Exercise prompt —
The lines to copy are those with "OMAD" in them. Pull each one from the entries below.

[Stored data]
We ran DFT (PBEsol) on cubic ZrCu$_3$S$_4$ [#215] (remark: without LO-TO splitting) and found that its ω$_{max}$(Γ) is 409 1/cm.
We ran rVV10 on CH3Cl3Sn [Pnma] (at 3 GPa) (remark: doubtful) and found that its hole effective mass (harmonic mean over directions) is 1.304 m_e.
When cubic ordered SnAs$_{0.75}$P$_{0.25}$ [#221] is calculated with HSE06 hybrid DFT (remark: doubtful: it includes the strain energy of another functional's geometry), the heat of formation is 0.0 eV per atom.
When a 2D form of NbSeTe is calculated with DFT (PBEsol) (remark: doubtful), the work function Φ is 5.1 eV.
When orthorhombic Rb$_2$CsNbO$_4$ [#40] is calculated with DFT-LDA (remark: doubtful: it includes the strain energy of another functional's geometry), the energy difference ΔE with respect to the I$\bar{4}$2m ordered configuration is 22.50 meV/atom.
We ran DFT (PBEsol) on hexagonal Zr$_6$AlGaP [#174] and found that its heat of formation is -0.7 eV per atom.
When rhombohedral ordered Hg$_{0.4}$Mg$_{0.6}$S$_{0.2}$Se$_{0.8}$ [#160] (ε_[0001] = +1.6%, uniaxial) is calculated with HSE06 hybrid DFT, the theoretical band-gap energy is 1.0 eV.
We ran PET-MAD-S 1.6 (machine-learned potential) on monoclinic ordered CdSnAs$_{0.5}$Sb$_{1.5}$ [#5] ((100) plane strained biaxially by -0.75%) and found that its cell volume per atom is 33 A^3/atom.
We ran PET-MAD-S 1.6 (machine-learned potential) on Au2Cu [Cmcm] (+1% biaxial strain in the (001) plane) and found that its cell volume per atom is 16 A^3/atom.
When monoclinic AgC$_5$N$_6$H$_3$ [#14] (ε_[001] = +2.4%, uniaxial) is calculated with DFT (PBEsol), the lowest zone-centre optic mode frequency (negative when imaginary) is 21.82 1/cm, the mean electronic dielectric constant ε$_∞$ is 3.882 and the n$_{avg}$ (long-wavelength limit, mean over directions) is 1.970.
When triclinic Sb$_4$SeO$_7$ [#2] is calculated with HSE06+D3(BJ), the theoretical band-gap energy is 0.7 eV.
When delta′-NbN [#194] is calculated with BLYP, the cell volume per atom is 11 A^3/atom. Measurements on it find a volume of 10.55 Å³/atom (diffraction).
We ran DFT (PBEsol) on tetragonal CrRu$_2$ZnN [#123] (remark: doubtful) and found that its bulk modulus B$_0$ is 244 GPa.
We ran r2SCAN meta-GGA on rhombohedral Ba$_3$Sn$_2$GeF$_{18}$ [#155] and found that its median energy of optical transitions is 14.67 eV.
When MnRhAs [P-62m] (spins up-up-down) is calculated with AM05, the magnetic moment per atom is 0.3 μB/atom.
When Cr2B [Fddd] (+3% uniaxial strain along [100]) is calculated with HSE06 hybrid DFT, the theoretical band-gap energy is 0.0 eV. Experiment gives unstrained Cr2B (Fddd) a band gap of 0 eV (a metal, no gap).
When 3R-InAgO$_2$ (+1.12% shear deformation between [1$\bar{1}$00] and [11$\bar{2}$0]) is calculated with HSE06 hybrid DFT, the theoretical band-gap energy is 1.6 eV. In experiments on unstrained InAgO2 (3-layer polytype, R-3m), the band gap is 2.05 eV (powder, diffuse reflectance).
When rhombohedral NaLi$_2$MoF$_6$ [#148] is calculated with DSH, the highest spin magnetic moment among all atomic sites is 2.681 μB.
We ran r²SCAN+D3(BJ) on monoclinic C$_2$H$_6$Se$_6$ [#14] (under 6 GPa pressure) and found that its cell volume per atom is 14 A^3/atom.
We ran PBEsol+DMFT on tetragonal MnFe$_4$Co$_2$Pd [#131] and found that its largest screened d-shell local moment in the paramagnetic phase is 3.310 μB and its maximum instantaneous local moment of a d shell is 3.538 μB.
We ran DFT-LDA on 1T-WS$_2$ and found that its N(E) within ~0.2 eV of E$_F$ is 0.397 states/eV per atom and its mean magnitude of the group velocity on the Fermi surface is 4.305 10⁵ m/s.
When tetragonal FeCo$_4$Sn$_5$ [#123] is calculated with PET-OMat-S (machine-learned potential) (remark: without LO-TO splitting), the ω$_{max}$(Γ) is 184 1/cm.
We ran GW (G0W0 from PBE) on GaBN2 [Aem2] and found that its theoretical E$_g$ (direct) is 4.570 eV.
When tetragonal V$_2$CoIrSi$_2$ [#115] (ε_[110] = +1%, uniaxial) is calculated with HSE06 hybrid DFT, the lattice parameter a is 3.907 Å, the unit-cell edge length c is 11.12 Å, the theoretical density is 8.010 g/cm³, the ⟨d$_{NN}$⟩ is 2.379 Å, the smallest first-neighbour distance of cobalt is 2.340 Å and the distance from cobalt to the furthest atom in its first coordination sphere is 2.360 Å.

==

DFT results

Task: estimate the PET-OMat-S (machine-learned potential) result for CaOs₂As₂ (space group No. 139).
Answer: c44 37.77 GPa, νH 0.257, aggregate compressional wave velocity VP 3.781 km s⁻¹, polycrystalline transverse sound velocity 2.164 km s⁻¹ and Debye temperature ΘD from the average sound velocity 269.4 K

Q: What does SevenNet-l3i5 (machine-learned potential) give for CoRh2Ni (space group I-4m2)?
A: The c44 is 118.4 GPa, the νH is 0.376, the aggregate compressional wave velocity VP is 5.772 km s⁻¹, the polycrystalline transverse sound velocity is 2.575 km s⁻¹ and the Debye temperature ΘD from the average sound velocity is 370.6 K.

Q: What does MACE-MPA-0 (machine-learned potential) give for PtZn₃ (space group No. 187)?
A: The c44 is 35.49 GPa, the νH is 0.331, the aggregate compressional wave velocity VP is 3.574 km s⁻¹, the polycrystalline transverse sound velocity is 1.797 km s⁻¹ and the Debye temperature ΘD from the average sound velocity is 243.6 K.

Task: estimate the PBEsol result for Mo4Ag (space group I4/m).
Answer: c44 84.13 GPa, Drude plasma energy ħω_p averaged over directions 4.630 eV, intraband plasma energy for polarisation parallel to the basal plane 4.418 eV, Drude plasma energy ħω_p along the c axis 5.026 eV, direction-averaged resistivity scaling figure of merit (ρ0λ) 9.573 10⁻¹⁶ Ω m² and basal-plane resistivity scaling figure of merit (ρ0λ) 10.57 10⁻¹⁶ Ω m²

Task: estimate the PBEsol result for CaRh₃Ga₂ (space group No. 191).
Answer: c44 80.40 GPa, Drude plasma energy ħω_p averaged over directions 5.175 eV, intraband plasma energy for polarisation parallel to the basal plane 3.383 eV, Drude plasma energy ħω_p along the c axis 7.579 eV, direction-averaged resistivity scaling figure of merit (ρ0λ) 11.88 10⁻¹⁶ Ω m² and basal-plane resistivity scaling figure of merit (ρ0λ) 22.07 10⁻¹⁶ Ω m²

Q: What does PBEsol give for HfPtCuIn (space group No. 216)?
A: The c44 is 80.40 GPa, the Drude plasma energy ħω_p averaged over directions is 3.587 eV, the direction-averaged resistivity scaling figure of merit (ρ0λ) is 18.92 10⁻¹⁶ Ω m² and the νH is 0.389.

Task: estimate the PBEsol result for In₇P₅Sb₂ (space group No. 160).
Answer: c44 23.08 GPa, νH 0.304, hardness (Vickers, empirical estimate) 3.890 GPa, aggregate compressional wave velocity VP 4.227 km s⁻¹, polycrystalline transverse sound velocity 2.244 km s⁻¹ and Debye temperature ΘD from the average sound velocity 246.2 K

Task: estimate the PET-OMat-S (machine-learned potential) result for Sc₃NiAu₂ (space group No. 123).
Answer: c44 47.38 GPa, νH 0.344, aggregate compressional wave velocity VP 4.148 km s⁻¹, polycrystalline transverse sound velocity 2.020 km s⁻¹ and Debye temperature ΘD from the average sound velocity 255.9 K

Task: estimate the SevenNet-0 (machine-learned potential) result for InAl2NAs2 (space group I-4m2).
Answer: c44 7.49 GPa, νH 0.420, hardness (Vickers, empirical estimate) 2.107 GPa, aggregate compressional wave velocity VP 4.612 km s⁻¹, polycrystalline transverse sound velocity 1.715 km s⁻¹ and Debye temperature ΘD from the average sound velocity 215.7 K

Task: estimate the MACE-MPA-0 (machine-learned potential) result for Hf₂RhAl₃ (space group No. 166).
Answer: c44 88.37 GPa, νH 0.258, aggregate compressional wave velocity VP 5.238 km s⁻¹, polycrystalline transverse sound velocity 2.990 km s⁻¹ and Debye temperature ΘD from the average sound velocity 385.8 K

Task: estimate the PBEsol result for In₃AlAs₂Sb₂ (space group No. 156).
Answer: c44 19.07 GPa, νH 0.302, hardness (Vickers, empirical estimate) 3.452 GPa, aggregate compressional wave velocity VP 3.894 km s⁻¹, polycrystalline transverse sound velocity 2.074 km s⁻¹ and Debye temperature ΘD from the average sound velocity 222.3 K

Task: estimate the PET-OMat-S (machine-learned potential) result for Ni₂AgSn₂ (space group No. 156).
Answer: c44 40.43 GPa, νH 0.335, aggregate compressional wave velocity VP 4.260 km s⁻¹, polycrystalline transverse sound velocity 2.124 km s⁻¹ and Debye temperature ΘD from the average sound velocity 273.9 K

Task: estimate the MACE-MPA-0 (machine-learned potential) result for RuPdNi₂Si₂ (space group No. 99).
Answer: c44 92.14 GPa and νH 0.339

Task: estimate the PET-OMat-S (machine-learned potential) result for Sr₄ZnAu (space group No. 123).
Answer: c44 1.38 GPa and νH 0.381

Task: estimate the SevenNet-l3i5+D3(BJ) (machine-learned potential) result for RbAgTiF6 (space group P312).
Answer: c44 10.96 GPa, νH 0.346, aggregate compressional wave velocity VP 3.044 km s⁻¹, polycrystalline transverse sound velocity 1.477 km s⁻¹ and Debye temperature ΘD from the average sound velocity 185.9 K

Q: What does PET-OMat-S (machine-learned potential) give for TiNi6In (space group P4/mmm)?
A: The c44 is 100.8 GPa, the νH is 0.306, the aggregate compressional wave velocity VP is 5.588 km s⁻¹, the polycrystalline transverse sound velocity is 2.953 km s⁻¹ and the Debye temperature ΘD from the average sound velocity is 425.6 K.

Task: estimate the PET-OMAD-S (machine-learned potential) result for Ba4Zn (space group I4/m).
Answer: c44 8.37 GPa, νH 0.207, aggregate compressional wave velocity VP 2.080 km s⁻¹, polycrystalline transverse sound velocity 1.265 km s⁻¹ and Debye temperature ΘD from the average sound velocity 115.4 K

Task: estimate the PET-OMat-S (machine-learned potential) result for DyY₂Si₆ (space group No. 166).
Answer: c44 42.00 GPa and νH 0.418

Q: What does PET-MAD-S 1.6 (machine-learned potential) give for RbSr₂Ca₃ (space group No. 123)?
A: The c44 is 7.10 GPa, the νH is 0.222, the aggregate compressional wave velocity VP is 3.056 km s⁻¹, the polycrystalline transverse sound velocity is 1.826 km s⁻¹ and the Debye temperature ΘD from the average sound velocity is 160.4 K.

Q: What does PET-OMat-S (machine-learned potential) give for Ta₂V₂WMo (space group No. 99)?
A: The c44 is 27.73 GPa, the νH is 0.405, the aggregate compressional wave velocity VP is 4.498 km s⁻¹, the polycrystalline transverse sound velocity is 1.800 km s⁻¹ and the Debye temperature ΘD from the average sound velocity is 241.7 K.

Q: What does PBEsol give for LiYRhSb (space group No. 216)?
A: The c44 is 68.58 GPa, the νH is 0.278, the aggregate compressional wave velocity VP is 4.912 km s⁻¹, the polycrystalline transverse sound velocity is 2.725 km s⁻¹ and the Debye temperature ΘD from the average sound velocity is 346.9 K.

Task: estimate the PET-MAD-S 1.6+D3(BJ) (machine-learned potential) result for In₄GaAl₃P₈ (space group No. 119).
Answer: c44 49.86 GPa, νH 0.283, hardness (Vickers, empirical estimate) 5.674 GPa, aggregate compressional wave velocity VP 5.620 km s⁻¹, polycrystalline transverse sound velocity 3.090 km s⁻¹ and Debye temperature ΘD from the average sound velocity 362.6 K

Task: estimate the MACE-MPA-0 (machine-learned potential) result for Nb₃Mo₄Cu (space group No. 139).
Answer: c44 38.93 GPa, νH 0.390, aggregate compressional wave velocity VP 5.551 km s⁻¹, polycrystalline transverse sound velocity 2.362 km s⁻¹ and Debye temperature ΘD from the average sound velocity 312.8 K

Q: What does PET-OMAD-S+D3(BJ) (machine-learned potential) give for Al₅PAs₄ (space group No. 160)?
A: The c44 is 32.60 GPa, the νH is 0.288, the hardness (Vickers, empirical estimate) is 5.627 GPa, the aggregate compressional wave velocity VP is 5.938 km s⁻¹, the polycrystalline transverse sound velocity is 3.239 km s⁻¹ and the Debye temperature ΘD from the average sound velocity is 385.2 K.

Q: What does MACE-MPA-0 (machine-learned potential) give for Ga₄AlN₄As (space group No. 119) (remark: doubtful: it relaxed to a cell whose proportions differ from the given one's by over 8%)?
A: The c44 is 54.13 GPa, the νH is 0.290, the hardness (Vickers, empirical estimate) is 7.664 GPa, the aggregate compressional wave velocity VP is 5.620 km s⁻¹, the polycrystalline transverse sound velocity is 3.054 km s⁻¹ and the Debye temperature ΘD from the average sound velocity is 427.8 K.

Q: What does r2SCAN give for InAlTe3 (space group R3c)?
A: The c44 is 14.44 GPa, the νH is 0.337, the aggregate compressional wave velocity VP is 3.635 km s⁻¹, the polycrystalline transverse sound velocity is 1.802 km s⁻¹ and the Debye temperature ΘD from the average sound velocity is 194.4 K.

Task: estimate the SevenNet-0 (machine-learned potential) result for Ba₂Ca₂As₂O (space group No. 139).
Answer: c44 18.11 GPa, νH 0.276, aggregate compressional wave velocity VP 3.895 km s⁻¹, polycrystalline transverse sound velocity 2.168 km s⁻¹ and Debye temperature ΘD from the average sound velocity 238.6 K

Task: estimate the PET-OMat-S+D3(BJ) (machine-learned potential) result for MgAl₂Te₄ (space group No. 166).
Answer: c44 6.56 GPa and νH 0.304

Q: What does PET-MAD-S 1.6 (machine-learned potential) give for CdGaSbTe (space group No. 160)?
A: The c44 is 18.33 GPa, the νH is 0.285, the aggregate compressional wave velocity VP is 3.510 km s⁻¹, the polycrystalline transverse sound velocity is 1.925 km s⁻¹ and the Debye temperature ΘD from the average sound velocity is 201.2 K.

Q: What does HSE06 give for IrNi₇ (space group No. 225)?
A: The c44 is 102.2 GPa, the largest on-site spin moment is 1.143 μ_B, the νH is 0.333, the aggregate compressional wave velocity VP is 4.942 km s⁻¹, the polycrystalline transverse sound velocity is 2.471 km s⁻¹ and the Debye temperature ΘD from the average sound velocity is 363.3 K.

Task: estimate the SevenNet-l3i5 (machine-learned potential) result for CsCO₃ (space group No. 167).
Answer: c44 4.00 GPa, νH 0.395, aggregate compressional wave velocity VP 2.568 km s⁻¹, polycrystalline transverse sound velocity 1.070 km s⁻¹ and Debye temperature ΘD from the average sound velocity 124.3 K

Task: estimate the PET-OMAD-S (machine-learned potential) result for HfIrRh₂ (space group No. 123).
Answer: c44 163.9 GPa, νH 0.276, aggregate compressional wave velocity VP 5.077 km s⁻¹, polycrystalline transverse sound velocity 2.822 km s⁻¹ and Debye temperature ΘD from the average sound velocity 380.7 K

---

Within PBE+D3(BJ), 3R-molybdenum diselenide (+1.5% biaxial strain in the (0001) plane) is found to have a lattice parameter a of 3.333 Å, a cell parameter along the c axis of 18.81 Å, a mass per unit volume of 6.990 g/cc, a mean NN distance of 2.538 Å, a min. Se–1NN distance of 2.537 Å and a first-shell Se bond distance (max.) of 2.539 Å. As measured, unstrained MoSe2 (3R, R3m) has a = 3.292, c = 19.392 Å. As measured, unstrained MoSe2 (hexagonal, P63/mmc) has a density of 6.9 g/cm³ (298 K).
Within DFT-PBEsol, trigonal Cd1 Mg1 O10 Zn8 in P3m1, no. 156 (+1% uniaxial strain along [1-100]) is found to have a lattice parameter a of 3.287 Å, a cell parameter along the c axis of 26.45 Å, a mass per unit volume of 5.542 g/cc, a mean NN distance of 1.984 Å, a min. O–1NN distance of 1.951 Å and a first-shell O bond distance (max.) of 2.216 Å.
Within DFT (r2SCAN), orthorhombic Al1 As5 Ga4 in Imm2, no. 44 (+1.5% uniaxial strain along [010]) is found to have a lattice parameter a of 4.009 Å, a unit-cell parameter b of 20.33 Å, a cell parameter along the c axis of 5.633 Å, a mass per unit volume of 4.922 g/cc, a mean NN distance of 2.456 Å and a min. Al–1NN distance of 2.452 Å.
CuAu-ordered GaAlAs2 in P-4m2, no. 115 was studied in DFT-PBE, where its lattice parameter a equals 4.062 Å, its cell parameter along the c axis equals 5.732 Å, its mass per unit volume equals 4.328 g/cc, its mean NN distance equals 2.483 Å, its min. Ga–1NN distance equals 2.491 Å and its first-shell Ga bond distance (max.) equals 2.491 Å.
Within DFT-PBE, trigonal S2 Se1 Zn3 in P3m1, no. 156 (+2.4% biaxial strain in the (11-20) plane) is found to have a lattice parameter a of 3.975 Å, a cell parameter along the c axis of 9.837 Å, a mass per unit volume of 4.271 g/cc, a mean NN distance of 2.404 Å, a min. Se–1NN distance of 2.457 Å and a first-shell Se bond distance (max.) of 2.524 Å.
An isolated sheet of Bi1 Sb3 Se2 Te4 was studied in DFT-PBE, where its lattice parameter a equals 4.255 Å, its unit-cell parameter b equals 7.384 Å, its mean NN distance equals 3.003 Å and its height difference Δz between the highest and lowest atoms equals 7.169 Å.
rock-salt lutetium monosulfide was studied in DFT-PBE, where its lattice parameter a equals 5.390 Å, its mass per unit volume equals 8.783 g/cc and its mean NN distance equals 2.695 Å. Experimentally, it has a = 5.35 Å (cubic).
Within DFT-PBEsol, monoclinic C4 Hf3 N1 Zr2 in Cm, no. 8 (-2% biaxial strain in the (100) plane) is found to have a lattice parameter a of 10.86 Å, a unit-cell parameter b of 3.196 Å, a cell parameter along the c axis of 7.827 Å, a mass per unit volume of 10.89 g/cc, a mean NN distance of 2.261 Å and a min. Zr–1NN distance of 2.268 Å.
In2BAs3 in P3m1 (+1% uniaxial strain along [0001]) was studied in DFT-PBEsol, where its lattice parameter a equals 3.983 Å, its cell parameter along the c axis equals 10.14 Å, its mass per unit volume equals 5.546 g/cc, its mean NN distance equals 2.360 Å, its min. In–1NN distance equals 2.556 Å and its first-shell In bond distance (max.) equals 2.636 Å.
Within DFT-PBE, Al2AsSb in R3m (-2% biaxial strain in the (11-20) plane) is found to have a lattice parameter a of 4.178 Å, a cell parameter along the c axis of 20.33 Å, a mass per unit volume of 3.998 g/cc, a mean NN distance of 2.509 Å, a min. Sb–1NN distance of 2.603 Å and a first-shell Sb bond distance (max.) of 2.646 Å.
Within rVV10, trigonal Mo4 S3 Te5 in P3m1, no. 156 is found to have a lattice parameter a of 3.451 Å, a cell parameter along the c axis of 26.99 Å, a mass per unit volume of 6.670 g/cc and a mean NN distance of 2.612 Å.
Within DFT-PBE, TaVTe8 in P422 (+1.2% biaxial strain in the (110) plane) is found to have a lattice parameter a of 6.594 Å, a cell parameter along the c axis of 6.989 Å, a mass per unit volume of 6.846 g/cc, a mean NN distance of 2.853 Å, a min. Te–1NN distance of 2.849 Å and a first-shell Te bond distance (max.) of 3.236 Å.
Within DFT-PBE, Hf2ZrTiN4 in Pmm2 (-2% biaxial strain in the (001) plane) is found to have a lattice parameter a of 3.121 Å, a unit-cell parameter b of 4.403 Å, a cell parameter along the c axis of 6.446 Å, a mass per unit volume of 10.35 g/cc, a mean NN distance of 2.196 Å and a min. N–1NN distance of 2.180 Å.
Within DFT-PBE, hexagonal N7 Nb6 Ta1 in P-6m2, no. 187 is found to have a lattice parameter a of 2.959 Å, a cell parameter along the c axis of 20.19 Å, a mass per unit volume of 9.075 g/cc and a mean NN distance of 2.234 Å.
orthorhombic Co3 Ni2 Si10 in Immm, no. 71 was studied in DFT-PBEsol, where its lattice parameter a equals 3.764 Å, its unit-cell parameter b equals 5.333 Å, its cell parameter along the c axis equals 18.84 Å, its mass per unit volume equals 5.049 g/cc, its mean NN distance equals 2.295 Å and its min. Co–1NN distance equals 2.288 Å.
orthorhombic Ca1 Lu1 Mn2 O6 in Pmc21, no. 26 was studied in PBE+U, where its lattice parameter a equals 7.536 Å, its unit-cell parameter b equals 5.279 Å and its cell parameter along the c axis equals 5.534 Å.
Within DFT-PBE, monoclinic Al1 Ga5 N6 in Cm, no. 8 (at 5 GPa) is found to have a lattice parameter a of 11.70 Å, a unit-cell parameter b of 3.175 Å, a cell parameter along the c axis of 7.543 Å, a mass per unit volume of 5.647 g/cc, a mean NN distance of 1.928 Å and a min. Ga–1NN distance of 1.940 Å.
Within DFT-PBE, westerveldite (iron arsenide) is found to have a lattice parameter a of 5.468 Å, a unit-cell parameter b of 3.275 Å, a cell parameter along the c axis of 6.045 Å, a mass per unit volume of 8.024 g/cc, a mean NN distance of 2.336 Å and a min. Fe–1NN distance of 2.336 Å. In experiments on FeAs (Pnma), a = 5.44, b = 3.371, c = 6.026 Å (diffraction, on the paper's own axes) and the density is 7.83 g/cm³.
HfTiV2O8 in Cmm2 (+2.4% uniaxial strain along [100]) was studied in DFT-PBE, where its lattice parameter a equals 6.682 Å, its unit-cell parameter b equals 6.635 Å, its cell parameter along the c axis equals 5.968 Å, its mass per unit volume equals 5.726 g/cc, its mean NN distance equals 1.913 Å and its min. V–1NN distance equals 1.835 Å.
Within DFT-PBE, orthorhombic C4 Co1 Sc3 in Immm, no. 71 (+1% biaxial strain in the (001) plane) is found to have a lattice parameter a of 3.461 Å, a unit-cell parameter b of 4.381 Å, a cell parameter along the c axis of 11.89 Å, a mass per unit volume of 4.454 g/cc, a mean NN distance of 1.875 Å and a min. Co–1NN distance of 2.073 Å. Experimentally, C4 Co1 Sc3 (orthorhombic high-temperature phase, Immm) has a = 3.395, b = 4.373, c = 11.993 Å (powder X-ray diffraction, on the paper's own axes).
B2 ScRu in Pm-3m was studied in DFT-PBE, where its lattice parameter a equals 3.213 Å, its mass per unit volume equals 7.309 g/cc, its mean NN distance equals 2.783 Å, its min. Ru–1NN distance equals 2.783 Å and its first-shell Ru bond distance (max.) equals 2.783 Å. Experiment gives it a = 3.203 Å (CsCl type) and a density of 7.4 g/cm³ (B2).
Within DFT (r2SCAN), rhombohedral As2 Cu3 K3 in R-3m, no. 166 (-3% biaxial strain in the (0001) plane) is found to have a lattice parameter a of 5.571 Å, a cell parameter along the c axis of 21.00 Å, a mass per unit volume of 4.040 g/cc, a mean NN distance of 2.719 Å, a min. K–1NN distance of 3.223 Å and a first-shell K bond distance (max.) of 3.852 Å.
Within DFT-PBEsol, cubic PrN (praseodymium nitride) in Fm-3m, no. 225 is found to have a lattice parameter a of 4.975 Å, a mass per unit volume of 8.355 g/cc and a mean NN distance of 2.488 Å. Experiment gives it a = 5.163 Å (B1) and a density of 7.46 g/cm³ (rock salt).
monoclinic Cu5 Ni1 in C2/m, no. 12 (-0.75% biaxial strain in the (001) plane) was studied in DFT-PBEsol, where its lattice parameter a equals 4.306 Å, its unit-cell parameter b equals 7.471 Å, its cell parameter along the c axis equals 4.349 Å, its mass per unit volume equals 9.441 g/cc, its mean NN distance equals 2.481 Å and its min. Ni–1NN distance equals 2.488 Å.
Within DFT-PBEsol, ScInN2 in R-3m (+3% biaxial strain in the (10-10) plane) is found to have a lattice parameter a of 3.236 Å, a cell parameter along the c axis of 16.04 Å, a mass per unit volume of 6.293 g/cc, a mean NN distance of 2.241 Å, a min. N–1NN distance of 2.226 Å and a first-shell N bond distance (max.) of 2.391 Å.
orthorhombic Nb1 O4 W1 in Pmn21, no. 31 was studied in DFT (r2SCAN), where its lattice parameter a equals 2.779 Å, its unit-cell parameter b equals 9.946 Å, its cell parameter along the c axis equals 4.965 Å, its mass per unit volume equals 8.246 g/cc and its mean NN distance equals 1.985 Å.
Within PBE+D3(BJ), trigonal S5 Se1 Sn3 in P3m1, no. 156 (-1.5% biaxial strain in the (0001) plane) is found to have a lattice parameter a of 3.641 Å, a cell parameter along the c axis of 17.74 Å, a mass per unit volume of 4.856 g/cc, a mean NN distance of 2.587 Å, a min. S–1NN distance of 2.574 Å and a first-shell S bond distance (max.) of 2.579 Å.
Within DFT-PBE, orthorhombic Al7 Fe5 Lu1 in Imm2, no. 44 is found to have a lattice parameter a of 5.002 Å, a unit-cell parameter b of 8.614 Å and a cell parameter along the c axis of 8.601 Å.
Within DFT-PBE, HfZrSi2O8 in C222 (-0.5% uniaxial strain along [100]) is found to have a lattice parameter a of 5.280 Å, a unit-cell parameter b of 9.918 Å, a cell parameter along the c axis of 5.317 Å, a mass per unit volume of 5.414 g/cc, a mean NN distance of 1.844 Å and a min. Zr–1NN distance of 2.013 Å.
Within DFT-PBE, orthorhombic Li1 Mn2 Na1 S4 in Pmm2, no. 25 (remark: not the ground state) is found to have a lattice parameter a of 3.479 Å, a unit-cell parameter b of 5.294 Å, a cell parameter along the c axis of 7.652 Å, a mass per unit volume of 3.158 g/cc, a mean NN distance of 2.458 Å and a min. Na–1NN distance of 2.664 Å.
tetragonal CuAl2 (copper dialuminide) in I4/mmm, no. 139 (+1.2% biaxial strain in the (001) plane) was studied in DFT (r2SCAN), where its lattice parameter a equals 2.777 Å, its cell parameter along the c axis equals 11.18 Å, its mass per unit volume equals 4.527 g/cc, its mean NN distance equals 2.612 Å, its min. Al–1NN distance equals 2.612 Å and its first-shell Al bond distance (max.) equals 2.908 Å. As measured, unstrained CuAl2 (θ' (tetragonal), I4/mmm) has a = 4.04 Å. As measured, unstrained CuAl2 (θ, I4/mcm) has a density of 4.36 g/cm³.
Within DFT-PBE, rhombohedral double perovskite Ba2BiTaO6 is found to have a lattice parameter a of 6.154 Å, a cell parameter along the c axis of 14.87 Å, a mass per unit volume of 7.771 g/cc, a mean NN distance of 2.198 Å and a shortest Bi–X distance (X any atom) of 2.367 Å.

Reply —
Task: estimate the PET-OMAD-S (machine-learned potential) result for Ba4Zn (space group I4/m).
Q: What does PET-OMAD-S+D3(BJ) (machine-learned potential) give for Al₅PAs₄ (space group No. 160)?
Task: estimate the PET-OMAD-S (machine-learned potential) result for HfIrRh₂ (space group No. 123).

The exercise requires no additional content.